I think 93143 is doing the same thing.
psycopathicteen wrote: It would need the screen to be cropped at 184 pixels in order to fit a whole 2bpp screen in one frame.
Why not double buffer?
Re: 2bpp bullet rendering
Posted: Thu Feb 11, 2016 6:43 pm
by Sik
Presumably you need memory for everything else too. (also could be referring to transfer bandwidth)
Also I was thinking, most bullet hells are vertical. You could probably just use that ad an excuse to render only half the screen (the extra space would be presumably used for the HUD)
Re: 2bpp bullet rendering
Posted: Thu Feb 11, 2016 9:56 pm
by UnDisbeliever
psycopathicteen wrote:I seriously never knew that. Surprisingly the long index addressing doesn't have a similar limitation. I wonder if that was just something left over from the 6502, because I don't see why a CPU with a 16-bit ALU would need to do that.
It is because absolute index addressing can increment the bank when the index crosses the bank boundary. This means that that 2 processing cycles are needed to preform the 24 bit addition with the 65816's 16 bit ALU.
The 65816 first preforms an 8 bit addition between the low byte of the address and the low byte of the index when it reads ADDR.H.
In the next cycle preforms a 16 bit addition between the 16 bit DB:ADDR.H and IH.
If the page boundary is never crossed (8 bit index && carry of {ADDR.L + I} is 0) then DB:ADDR.H is unchanged and the addition is skipped, saving an unneeded cycle.
(source)
With absolute long addressing the second addition is processed in the half-cycle after the bank byte is read from memory and will not save a cycle if skipped.
EDIT: added source, reordered sentences.
Re: 2bpp bullet rendering
Posted: Fri Feb 12, 2016 12:29 pm
by psycopathicteen
Add 1 cycle for indexing across page boundaries, or write, or X=0
Do they mean X=0 as in the status register bit that controls the size of the index registers? So does that mean that it always take an extra cycle when the index registers are 16-bit?
Re: 2bpp bullet rendering
Posted: Fri Feb 12, 2016 9:40 pm
by UnDisbeliever
psycopathicteen wrote:Add 1 cycle for indexing across page boundaries, or write, or X=0
Do they mean X=0 as in the status register bit that controls the size of the index registers? So does that mean that it always take an extra cycle when the index registers are 16-bit?
Yes, that extra cycle always occurs when the Index registers are 16 bit.
Re: 2bpp bullet rendering
Posted: Fri Feb 12, 2016 9:58 pm
by 93143
Espozo wrote:psycopathicteen wrote:I was basically thinking of doing this.Making normal objects act like a normal game with hardware sprites, but also have a layer of software bullets on top of it.
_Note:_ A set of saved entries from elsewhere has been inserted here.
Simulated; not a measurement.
{"formula": "Sc4Mg3", "space_group": "I4/mmm", "property": "a calculation that gave no result", "of": {"calculation": "magnetocrystalline anisotropy", "settings": {"functional": "r2SCAN", "self-consistent": false}}, "method": {"name": "magnetocrystalline anisotropy, for the crystal as relaxed in r²SCAN", "program": "dft"}, "notes": ["The remaining notes are on the crystal's structure and ground state.", "r²SCAN can give a metal moments that are too large, or that the real one lacks, and can choose the wrong order."], "caution": "The crystal's structure or ground state is in some doubt; see the notes after the results.", "structure": {"cell": {"a": 3.275, "c": 31.203}, "sites": [["Sc", "4e", 0, 0, 0.1435], ["Sc", "4e", 0, 0, 0.4281], ["Mg", "2a", 0, 0, 0], ["Mg", "4e", 0, 0, 0.2837]], "relaxed_in": "r²SCAN", "starting_structure": "a calculated one from the Alexandria database"}, "ground_state": {"method": "r²SCAN", "program": "dft", "energy_above_hull_meV_per_atom": 0, "magnetic_order": "antiferromagnetic", "kind_of_order_is_decided_in_this_method": false}, "notes_on_the_results": {"notes": ["The anisotropy is not settled, since the spins' response to spin–orbit coupling could not be solved.", "The remaining notes are on the crystal's structure and ground state.", "The magnetic order is undecided, since the lowest states are too close to rank with confidence."]}, "run_times": {"this_calculation": ["r²SCAN single point with force-theorem magnetic anisotropy, stopped by an error (14 atoms, 162 k-points, spin-polarised): 56 s on 16 vCPUs (AMD EPYC)."]}}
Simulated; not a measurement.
{"formula": "RbCoF3", "space_group": "Pm-3m", "property": "the electronic permittivity and Born charges in a chosen functional, on the same structure", "method": {"name": "the electrons' response, starting from the crystal as relaxed in r²SCAN+U (U = 2.3 eV on Co)", "program": "our DFT code", "settings": {"functional": "pbesol"}, "run_in": "PBEsol", "as_run": ["Our DFT code calculated the response to a field by perturbation theory in PBEsol, on the structure from r²SCAN+U, in its magnetic order and averaged over that order's domains."], "by_quantity": ["birefringence: PBEsol, on the structure from r²SCAN+U, of the electrons alone, at long wavelengths; in size", "electronic permittivity: PBEsol, on the structure from r²SCAN+U", "refractive index: PBEsol, on the structure from r²SCAN+U, of the electrons alone, at long wavelengths"], "in_general": "Perturbation theory in the chosen functional, with no U, gives the electrons' response to a uniform field, with local fields and exchange and correlation. The structure and magnetic order stay the ground state's, so a difference between functionals is the electrons' alone. Against about 20 crystals' measurements, the mean permittivity in PBEsol was typically 10% high, in r²SCAN 4% high and in HSE06 2% off, more at narrow gaps. Our DFT code, or in a repeat VASP, gives the permittivity and the Born charges, and our own scripts impose the crystal's symmetry and the charges' sum rule, and take square roots for the indices."}, "structure": {"cell": {"a": 4.123}, "sites": [["Rb", "1a", 0, 0, 0], ["Co", "1b", 0.5, 0.5, 0.5], ["F", "3c", 0, 0.5, 0.5]], "relaxed_in": "r²SCAN+U (U = 2.3 eV on Co)", "starting_structure": "a calculated one from the Materials Cloud three-dimensional crystals database, as copied in the data set Massive Atomic Diversity"}, "values": {"electronic_permittivity_in_PBEsol": 3.36, "refractive_index_in_PBEsol": 1.833, "birefringence_in_PBEsol": 0}, "notes_on_the_results": {"notes": ["Our DFT code calculated the response to a field by perturbation theory in PBEsol, on the structure from r²SCAN+U, in its magnetic order and averaged over that order's domains.", "Electronic permittivity ε∞, with the ions held: 3.36. Well below the gap and above the vibrations, the mean gives a refractive index of 1.833.", "Born charges in e, as means over directions: Rb +1.28, Co +2.40, F −1.23 (principal values −1.98, −0.85 and −0.85)."]}, "run_times": {"this_calculation": ["Our DFT code, PBEsol single point (10 atoms, 4×4×4 k-mesh, spin-polarised): 13 s on 4 vCPUs (Intel Xeon).", "Our DFT code, PBEsol DFPT permittivity and Born charges with their ground state (10 atoms, 4×4×4 k-mesh, 4×4×4 k-mesh for the field's response in a reduced basis, spin-polarised): 2.8 min on 4 vCPUs (Intel Xeon).", "Together these used 12 vCPU-minutes."]}}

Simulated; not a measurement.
{"formula": "LaCu4P2", "space_group": "R-3m", "property": "electric field gradients and quadrupole couplings", "method": {"name": "r²SCAN", "program": "dft", "known_error": "In our tests on 74 crystals, 83 quadrupole couplings of various elements lay typically 10% from the measured ones, and within 25% four times in five, though small ones can be far off."}, "notes": ["The gradients are for atoms at rest. Vzz is the tensor's principal value of largest size. A coupling is the size of eQVzz/h, for the isotope's tabulated quadrupole moment Q (Stone, IAEA, INDC(NDS)-0833, 2021). A site's number counts its element's sites in the structure's order."], "caution": "Some of these results are doubtful; see the notes after them.", "values": {"sites": {"La": {"Vzz_1e21_V_per_m2": -2.52, "asymmetry": 0.0, "isotope": "139La", "quadrupole_coupling_size_MHz": 12.6, "highest_NQR_line_MHz": 2.69}, "Cu1": {"Vzz_1e21_V_per_m2": 1.77, "asymmetry": 0.0, "Vzz_axis": "along c (towards a neighbouring P)", "isotope": "63Cu", "quadrupole_coupling_size_MHz": 9.4, "highest_NQR_line_MHz": 4.7}, "Cu2": {"Vzz_1e21_V_per_m2": 2.08, "asymmetry": 0.0, "Vzz_axis": "along c", "isotope": "63Cu", "quadrupole_coupling_size_MHz": 11.0, "highest_NQR_line_MHz": 5.52}, "P": {"Vzz_1e21_V_per_m2": 0.08, "asymmetry": 0.0}}}, "structure": {"cell": {"a": 4.026, "c": 22.869}, "sites": [["La", "3a", 0, 0, 0], ["Cu", "6c", 0, 0, 0.1476], ["Cu", "6c", 0, 0, 0.436], ["P", "6c", 0, 0, 0.2487]], "relaxed_in": "r²SCAN", "starting_structure": "a calculated one from the Alexandria database"}, "ground_state": {"method": "r²SCAN", "program": "dft", "energy_above_hull_meV_per_atom": 25, "magnetic_order": "none"}, "notes_on_the_results": {"notes": ["By Löwdin's projections, Cu1's d orbitals hold 9.78 electrons, and dxy + dx²−y² − (dxz + dyz)/2 − dz² is +0.06, with z along the axis of Vzz; Cu2's d orbitals hold 9.74 electrons, and dxy + dx²−y² − (dxz + dyz)/2 − dz² is −0.04, with z along the axis of Vzz. These counts move charge from anions to cations, so they compare only between sites with like neighbours, and to about 0.03 electron. A positive imbalance makes Vzz more positive, but uneven p orbitals, which aren't counted, often outweigh it.", "At La and P, a coarser mesh of k-points may change the gradient by up to a quarter, or by 0.04 × 10²¹ V/m² where it is small.", "The remaining notes are on the crystal's structure and ground state.", "The crystal lies 25 meV per atom above another structure of this formula, one from the Materials Project in space group Pnnm."]}, "run_times": {"this_property": ["r²SCAN single point with electric field gradients (7 atoms, 4,000 k-points): 16 s on 16 vCPUs (AMD EPYC).", "r²SCAN single point with electric field gradients (7 atoms, 2,048 k-points): 18 s on 4 vCPUs (AMD EPYC).", "r²SCAN single point (7 atoms, 864 k-points): 15 s on 4 vCPUs (AMD EPYC).", "Together these used 6.5 vCPU-minutes."]}}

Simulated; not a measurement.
{"formula": "C20H36BrCuN4", "space_group": "I-4m2", "property": "Bader charges", "method": {"name": "r²SCAN+rVV10, with Bader's analysis of the density", "program": "our DFT code", "known_error": "In our tests on over 100 crystals, our DFT code's and VASP's mean charges of an element differed by 0.01 e in the median, and by about 0.3 e at most, in perchlorates, where our DFT code's match a calculation with all the electrons."}, "notes": ["Sites are numbered by element in the order of the structure's list, and are given only where an element's atoms differ by 0.05 e or more.", "A Bader charge is not an oxidation state: in a salt it's usually smaller, and in an alloy it also counts how the atoms share the space.", "Our own script averages the atoms' charges, and gives any maximum of the density on a bond between two like atoms of a non-metal or metalloid to those atoms.", "The remaining notes are on the crystal's structure and ground state.", "r²SCAN+rVV10 puts Cu's and Ag's filled d levels too high, so such a compound's gap is typically 0.6 to 1.1 eV too narrow, and can close."], "structure": {"cell": {"a": 15.107, "c": 5.504}, "sites": [["N", "8i", 0.1694, 0, 0.3079], ["H", "8i", 0.3902, 0, 0.336], ["H", "16j", 0.0585, 0.3224, 0.8727], ["H", "16j", 0.0847, 0.2041, 0.2771], ["H", "16j", 0.081, 0.3214, 0.3126], ["H", "16j", 0.1425, 0.2556, 0.5208], ["Cu", "2a", 0, 0, 0], ["C", "8i", 0.1042, 0, 0.1963], ["C", "8i", 0.2532, 0, 0.4337], ["C", "8i", 0.3265, 0, 0.2427], ["C", "16j", 0.083, 0.2582, 0.4085], ["Br", "2c", 0, 0.5, 0.25]], "relaxed_in": "r²SCAN+rVV10", "starting_structure": "a measured one from the Crystallography Open Database"}, "values": {"mean_charges_e": {"N": -1.52, "H": 0.03, "Cu": 0.74, "C": 0.25, "Br": -0.77}, "charges_of_unlike_sites_e": {"H1": 0.08, "H2": 0.02, "H3": 0.02, "H4": 0.06, "H5": 0.01, "C1": 0.87, "C2": 0.43, "C3": -0.02, "C4": -0.02}, "mean_basin_volumes_Å3": {"N": 18.0, "H": 7.0, "Cu": 13.9, "C": 9.9, "Br": 40.3}}, "ground_state": {"method": "r²SCAN+rVV10", "program": "our DFT code", "energy_above_hull_meV_per_atom": 157, "magnetic_order": "none"}, "notes_on_the_results": {"notes": ["The basins leave out 8% of the cell, where the density is under 0.001 electrons per bohr³."]}, "run_times": {"this_property": ["Our DFT code, r²SCAN+rVV10 single point with Bader charges (62 atoms, 81 k-points): 52 s on 16 vCPUs (Intel Xeon)."]}}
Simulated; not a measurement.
{"formula": "HgCd4O5", "space_group": "I4/m", "property": "optical response and colour of a metal", "method": {"name": "r²SCAN", "program": "dft", "known_error": "In our tests on 21 metals, its reflectance near 633 nm missed the measured one by 4 percentage points in the median, but by 19 to 28 in copper, TiN and AuAl₂, and in an earlier test by 38 in VN."}, "notes": ["The spectrum is that of independent particles, without local fields or spin–orbit coupling. The free electrons' damping isn't calculated, but taken as 0.1 eV. The transitions between bands are smeared by 0.1 eV, and their lifetimes, which would smooth peaks and dips, are left out.", "A reflectance is a flat surface's at normal incidence, and the colour is that of its mirror reflection in daylight. They and ε are means over polarisations. The film is free-standing and has that mean ε, and the sunlight is AM1.5G. The sphere is far smaller than the wavelength, and a value for a range is a mean over photon energy."], "caution": "Some of these results are doubtful; see the notes after them.", "structure": {"cell": {"a": 7.514, "c": 4.711}, "sites": [["Hg", "2a", 0, 0, 0], ["Cd", "8h", 0.1989, 0.3969, 0], ["O", "2b", 0, 0, 0.5], ["O", "8h", 0.1061, 0.6912, 0]], "relaxed_in": "r²SCAN", "starting_structure": "a calculated one from the Alexandria database"}, "values": {"unscreened_plasma_energy_of_free_electrons_eV": null, "polarisation_of_plasmon_and_onset": "none, as they are those of the mean ε", "lowest_plasmon_eV": null, "interband_onset_eV": 0.48, "reflectance_percent": {"450 nm": 23, "550 nm": 23, "633 nm": 24, "650 nm": 24}, "permittivity_at_633_nm": {"ε1": 7.5, "ε2": 2.8}, "interband_ε2": {"0.5 eV": 0.98, "0.75 eV": 0.19, "1 eV": 0.07, "1.25 eV": 0.06, "1.5 eV": 0.38, "2 eV": 2.8, "3 eV": 4.2, "5 eV": 4.8}, "colour_CIELAB": {"L*": 55, "a*": 0, "b*": 0, "C*": 0}, "sunlight_absorbed_by_an_opaque_piece_percent": 79, "daylight_through_a_10_nm_film_percent": 67, "width_of_hyperbolic_range_eV": 0.0, "absorption_of_a_small_sphere_in_water_um2_per_um3": {"400 to 700 nm": 8.2, "700 to 1350 nm": 0.74}, "mean_interband_ε2_from_800_to_2500_nm": 0.23}, "ground_state": {"method": "r²SCAN", "program": "dft", "energy_above_hull_meV_per_atom": 46, "magnetic_order": "none"}, "notes_on_the_results": {"notes": ["In this method it is a semimetal, whose few free carriers depend on how the Fermi level is smeared. Their plasma energy comes out about 1.1 eV (1.0 across c and 1.2 along c), which is too rough to count as a value, and the plasmon gets none either.", "Up to 8 eV, the mean ε₂ of the transitions between bands has local peaks of 0.93 at 0.4 eV, 4.2 at 2.9 eV, 4.8 at 5.0 eV and 4.4 at 7.0 eV. It first reaches 1 at 0.48 eV.", "Between 0.5 and 5 eV, a small sphere of it in water absorbs with its most prominent peak at 3.91 eV, where its cross-section for each volume is 20 μm² per μm³ and ε is 2.4 + 3.4i for the polarisation that absorbs most. By 5 eV that cross-section has risen further, to 32. The sphere's plasmon needs ε₁ near −3.5 and a small ε₂.", "From 0.36 eV to 0.45 eV, ε₁ is negative for one polarisation and positive for another. But to count as hyperbolic it has to be larger in size than ε₂ in both, and no such range is 0.05 eV wide. Within that stretch it comes nearest at 0.41 eV, where ε is 1.6 + 2.5i across c and −1.5 + 2.3i along c."]}, "run_times": {"this_property": ["r²SCAN single point with independent-particle optics (10 atoms, 500 k-points, 43 empty bands): 54 min on 4 vCPUs (AMD EPYC)."]}}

I think 93143 is doing the same thing.
Yeah, for a port of an existing game. But I'm not doing software rendering on the S-CPU, partly because of the sheer number, size, and colour depth of bullets in the original, and partly because I got stubborn about look&feel and blew 3/4 of my CPU budget on raster effects. I'm using the Super FX chip for bullets and collisions, which moves me out of direct competition with anything that doesn't need a coprocessor.
Also, it's been almost two years and I still haven't done a bullet test. Advantage: not me...